The baby snatching antics of New Zealand's now extinct Haas Eagle have been passed down by Maori elders for hundreds of years.
New research has revealed that the legendary behavior of the "man-eating" giant eagle may in fact be accurate.
The Haast Eagle's existence has been known for over a century with excavated bones demonstrating the birds weighed up to 40 lbs. Most scientists presumed they were scavengers rather than the predators from mythology.
But a new study has revealed the eagle as a fearsome predator that may have preyed on flightless birds and perhaps even children.
Researchers at the Canterburry Museum in New Zealand and the University of New South Wales in Australia used CT and CAT scans to reconstruct the size of the bird's brain, eyes, ears, and spinal cord.

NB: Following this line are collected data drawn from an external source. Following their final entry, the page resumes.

Si 9.617 9.611 21.787
Si 1.921 13.457 21.793
Si 9.609 13.455 21.792
Si 5.767 1.928 22.039
Si 5.768 5.775 22.026
Si 13.454 5.764 22.044
Si 5.763 9.6 22.026
Si 13.452 9.611 22.044
Si 5.764 13.447 22.039
Si 13.454 1.923 22.05
Si 13.453 13.451 22.05
Si 0.102 1.925 23.287
Si 3.751 1.918 23.275
Si 7.782 1.919 23.277
Si 11.431 1.92 23.287
Si 0.097 5.769 23.285
Si 3.743 5.784 23.264
Si 7.792 5.783 23.266
Si 11.437 5.765 23.286
Si 0.095 9.61 23.287
Si 3.74 9.592 23.266
Si 7.788 9.591 23.264
Si 11.434 9.606 23.285
Si 11.429 13.45 23.287
Si 0.101 13.455 23.288
Si 3.749 13.456 23.277
Si 7.78 13.457 23.275
Si 0.718 0.002 24.502
Si 3.134 0 24.499
Si 8.397 0 24.499
Si 3.151 3.847 24.479
Si 8.385 3.846 24.482
Si 10.805 3.845 24.496
Si 0.73 3.85 24.495
Si 0.712 7.69 24.502
Si 3.126 7.687 24.501
Si 8.406 7.688 24.501
Si 10.82 7.685 24.502
Si 0.726 11.53 24.497
Si 3.147 11.529 24.482
Si 8.381 11.528 24.479
Si 10.802 11.525 24.495
Si 10.814 15.372 24.502
Cl 0.013 0.004 26.437
Cl 3.847 -0.001 26.431
Cl 7.685 0.001 26.431
Cl 11.498 3.847 26.436
Cl 0.041 3.856 26.436
Cl 3.864 3.865 26.41
Cl 7.672 3.866 26.413
Cl 0.006 7.69 26.436
Cl 3.852 7.686 26.425
Cl 7.682 7.689 26.426
Cl 11.526 7.685 26.437
Cl 0.035 11.528 26.437
Cl 3.86 11.509 26.413
Cl 7.668 11.51 26.41
Cl 11.492 11.519 26.436
Cl 11.519 15.37 26.437

A slab (Cl16H32PSi223), relaxed in r2SCAN+rVV10 with the first 64 atoms held:
272
Lattice="15.3748 0 0 0 15.3748 0 0 0 32.5" pbc="T T F"
H 1.133 1.922 6
H 2.711 1.922 6
H 4.977 1.922 6
H 6.554 1.922 6
H 8.82 1.922 6
H 10.398 1.922 6
H 12.664 1.922 6
H 14.242 1.922 6
H 1.133 5.766 6
H 2.711 5.766 6
H 4.977 5.766 6
H 6.554 5.766 6
H 8.82 5.766 6
H 10.398 5.766 6
H 12.664 5.766 6
H 14.242 5.766 6
H 1.133 9.609 6
H 2.711 9.609 6
H 4.977 9.609 6
H 6.554 9.609 6
H 8.82 9.609 6
H 10.398 9.609 6
H 12.664 9.609 6
H 14.242 9.609 6
H 1.133 13.453 6
H 2.711 13.453 6
H 4.977 13.453 6
H 6.554 13.453 6
H 8.82 13.453 6
H 10.398 13.453 6
H 12.664 13.453 6
H 14.242 13.453 6
Si 0 1.922 6.968
Si 3.844 1.922 6.968
Si 7.687 1.922 6.968
Si 11.531 1.922 6.968
Si 0 5.766 6.968
Si 3.844 5.766 6.968
Si 7.687 5.766 6.968
Si 11.531 5.766 6.968
Si 0 9.609 6.968
Si 3.844 9.609 6.968
Si 7.687 9.609 6.968
Si 11.531 9.609 6.968
Si 0 13.453 6.968
Si 3.844 13.453 6.968
Si 7.687 13.453 6.968
Si 11.531 13.453 6.968
Si 0 0 8.327
Si 3.844 0 8.327
Si 7.687 0 8.327
Si 11.531 0 8.327
Si 0 3.844 8.327
Si 3.844 3.844 8.327
Si 7.687 3.844 8.327
Si 11.531 3.844 8.327
Si 0 7.687 8.327
Si 3.844 7.687 8.327
Si 7.687 7.687 8.327
Si 11.531 7.687 8.327
Si 0 11.531 8.327
Si 3.844 11.531 8.327
Si 7.687 11.531 8.327
Si 11.531 11.531 8.327
Si 1.922 0 9.684
Si 5.765 0 9.686
Si 9.609 0 9.681
Si 13.453 0 9.686
Si 1.922 3.844 9.682
Si 5.765 3.844 9.686
Si 9.609 3.843 9.681
Si 13.453 3.843 9.686
Si 1.922 7.687 9.682
Si 5.766 7.688 9.686
Si 9.609 7.687 9.681
Si 13.453 7.687 9.686
Si 1.922 11.531 9.682
Si 5.765 11.531 9.686
Si 9.609 11.532 9.681
Si 13.453 11.531 9.686
Si 1.922 1.924 11.041
Si 5.765 1.922 11.047
Si 9.609 1.922 11.038
Si 13.454 1.922 11.047
Si 1.922 5.766 11.039
Si 5.765 5.766 11.047
Si 9.609 5.766 11.037
Si 13.454 5.765 11.047
Si 1.922 9.609 11.039
Si 5.765 9.609 11.047
Si 9.609 9.609 11.037
Si 13.453 9.609 11.047
Si 1.921 13.451 11.041
Si 5.765 13.453 11.047
Si 9.609 13.453 11.038
Si 13.454 13.452 11.047
Si 0.005 1.924 12.404
Si 3.839 1.925 12.405
Si 7.693 1.922 12.401
Si 11.526 1.921 12.4
Si 0.005 5.765 12.402
Si 3.838 5.766 12.402
Si 7.694 5.765 12.4
Si 11.525 5.765 12.4
Si 0.005 9.609 12.402
Si 3.839 9.609 12.402
Si 7.693 9.61 12.4
Si 11.525 9.61 12.4
Si 0.004 13.45 12.405
Si 3.839 13.451 12.405
Si 7.692 13.454 12.4
Si 11.526 13.453 12.401
Si 0.01 0 13.759
Si 3.834 0 13.759
Si 7.697 0 13.758
Si 11.522 0 13.758
Si 0.007 3.847 13.764
Si 3.838 3.848 13.765
Si 7.696 3.844 13.758
Si 11.523 3.843 13.757
Si 0.009 7.687 13.76
Si 3.834 7.688 13.76
Si 7.697 7.688 13.756
Si 11.522 7.687 13.756
Si 0.006 11.527 13.765
Si 3.837 11.528 13.764
Si 7.695 11.531 13.757
Si 11.522 11.531 13.758
Si 1.922 0 15.138
Si 5.765 0 15.097
Si 9.609 0 15.135
Si 13.453 0 15.097
Si 1.922 3.844 15.139
Si 5.772 3.848 15.105
Si 9.61 3.838 15.133
Si 13.448 3.847 15.105
Si 1.922 7.687 15.139
Si 5.768 7.688 15.099
Si 9.609 7.687 15.133
Si 13.451 7.687 15.099
Si 1.922 11.531 15.139
Si 5.77 11.528 15.105
Si 9.609 11.537 15.133
Si 13.447 11.527 15.105
Si 5.764 1.921 16.45
Si 13.454 1.92 16.45
Si 5.764 13.455 16.45
Si 13.454 13.453 16.45
Si 1.922 1.922 16.506
Si 9.61 1.921 16.506
Si 1.923 5.766 16.506
Si 5.769 5.776 16.46
Si 9.61 5.762 16.496
Si 13.451 5.774 16.459
Si 1.921 9.609 16.506
Si 5.767 9.601 16.459
Si 9.609 9.613 16.496
Si 13.449 9.599 16.46
Si 1.922 13.453 16.506
Si 9.609 13.454 16.506
Si 3.873 1.922 17.836
Si 7.657 1.916 17.833
Si 11.562 1.917 17.833
Si 15.346 1.92 17.837
Si 3.874 5.765 17.84
Si 7.675 5.756 17.842
Si 11.546 5.757 17.841
Si 15.346 5.763 17.839
Si 3.872 9.612 17.839
Si 7.672 9.618 17.841
Si 11.544 9.619 17.842
Si 15.345 9.61 17.84
Si 3.873 13.455 17.837
Si 7.656 13.458 17.833
Si 11.562 13.459 17.834
Si 15.345 13.453 17.836
Si 3.886 0.001 19.195
Si 7.64 0 19.197
Si 11.578 0 19.197
Si 15.332 -0.001 19.195
Si 3.886 3.843 19.196
Si 7.637 3.834 19.193
Si 11.583 3.837 19.193
Si 15.334 3.84 19.196
Si 3.893 7.689 19.191
Si 7.651 7.688 19.195
Si 11.567 7.687 19.195
Si 15.326 7.686 19.191
Si 3.885 11.535 19.196
Si 7.635 11.538 19.193
Si 11.582 11.541 19.193
Si 15.332 11.532 19.196
Si 9.61 3.849 20.442
Si 9.608 11.526 20.442
Si 1.922 0 20.464
Si 9.609 0 20.457
Si 1.923 3.842 20.467
Si 1.922 7.687 20.471
P 9.609 7.687 20.454
Si 1.921 11.533 20.467
Si 5.762 0 20.643
Si 13.457 0 20.643
Si 5.762 3.84 20.644
Si 13.458 3.84 20.645
Si 5.761 11.534 20.645
Si 13.457 11.534 20.644
Si 5.77 7.689 20.657
Si 13.449 7.686 20.657
Si 1.923 1.921 21.794
Si 9.61 1.933 21.792
Si 1.922 5.763 21.795
Si 9.611 5.776 21.771
Si 1.922 9.612 21.795
Si 9.608 9.599 21.771
Si 9.608 13.442 21.792
Si 1.921 13.454 21.794
Si 5.761 1.919 22.038
Si 13.459 1.919 22.038
Si 5.755 5.764 22.036
Si 13.465 5.763 22.037
Si 5.754 9.612 22.037
Si 13.464 9.611 22.035
Si 5.76 13.456 22.038
Si 13.458 13.456 22.038
Si 0.098 1.922 23.284
Si 3.747 1.92 23.284
Si 7.78 1.922 23.274
Si 11.44 1.918 23.272
Si 0.1 5.766 23.289
Si 3.745 5.764 23.289
Si 7.78 5.787 23.253
Si 11.44 5.782 23.257
Si 0.099 9.61 23.289
Si 3.744 9.609 23.289
Si 7.779 9.593 23.257
Si 11.439 9.588 23.253
Si 0.097 13.455 23.284
Si 3.746 13.453 23.284
Si 7.779 13.456 23.273
Si 11.439 13.453 23.273
Si 0.714 0.001 24.5
Si 3.131 -0.001 24.5
Si 8.402 0.002 24.49
Si 0.715 3.842 24.501
Si 3.131 3.84 24.501
Si 10.813 3.849 24.459
Si 8.406 3.853 24.458
Si 0.714 7.688 24.503
Si 3.131 7.687 24.504
Si 8.403 7.689 24.493
Si 10.817 7.686 24.493
Si 0.713 11.535 24.501
Si 3.129 11.533 24.501
Si 8.406 11.526 24.459
Si 10.813 11.522 24.458
Si 10.817 15.373 24.49
Cl 0.006 0.002 26.434
Cl 7.695 0.002 26.424
Cl 0.007 3.844 26.435
Cl 3.839 3.84 26.435
Cl 7.687 3.908 26.388
Cl 11.531 3.895 26.39
Cl 0.006 7.688 26.437
Cl 3.839 7.687 26.437
Cl 7.686 7.689 26.42
Cl 11.535 7.686 26.42
Cl 0.006 11.535 26.435
Cl 3.837 11.53 26.435
Cl 7.689 11.479 26.39
Cl 11.534 11.467 26.387
Cl 3.839 15.373 26.434
Cl 11.525 15.373 26.424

When compared with the data from modern predatory and scavenging birds the findings suggest that the behavior of the giant eagles would likely match their behavior described in the Maori legends.
Professor Scofield said the findings are similar to what he found in Maori folk tales.
'The science supports Maori mythology of the legendary pouakai or hokioi, a huge bird that could swoop down on people in the mountains and was capable of killing a small child,' he said.
Te Hokioi had a wingspan of nearly ten feet (3 meters) and weighed 40lbs (18kg). It fed mainly on moa, birds which were incapable of flying, and weighed as much as 550lbs (250kg). Humans hunted the moa to extinction after their arrival in New Zealand around 1,000 years ago, effectively killing Te Hokioi at the same time.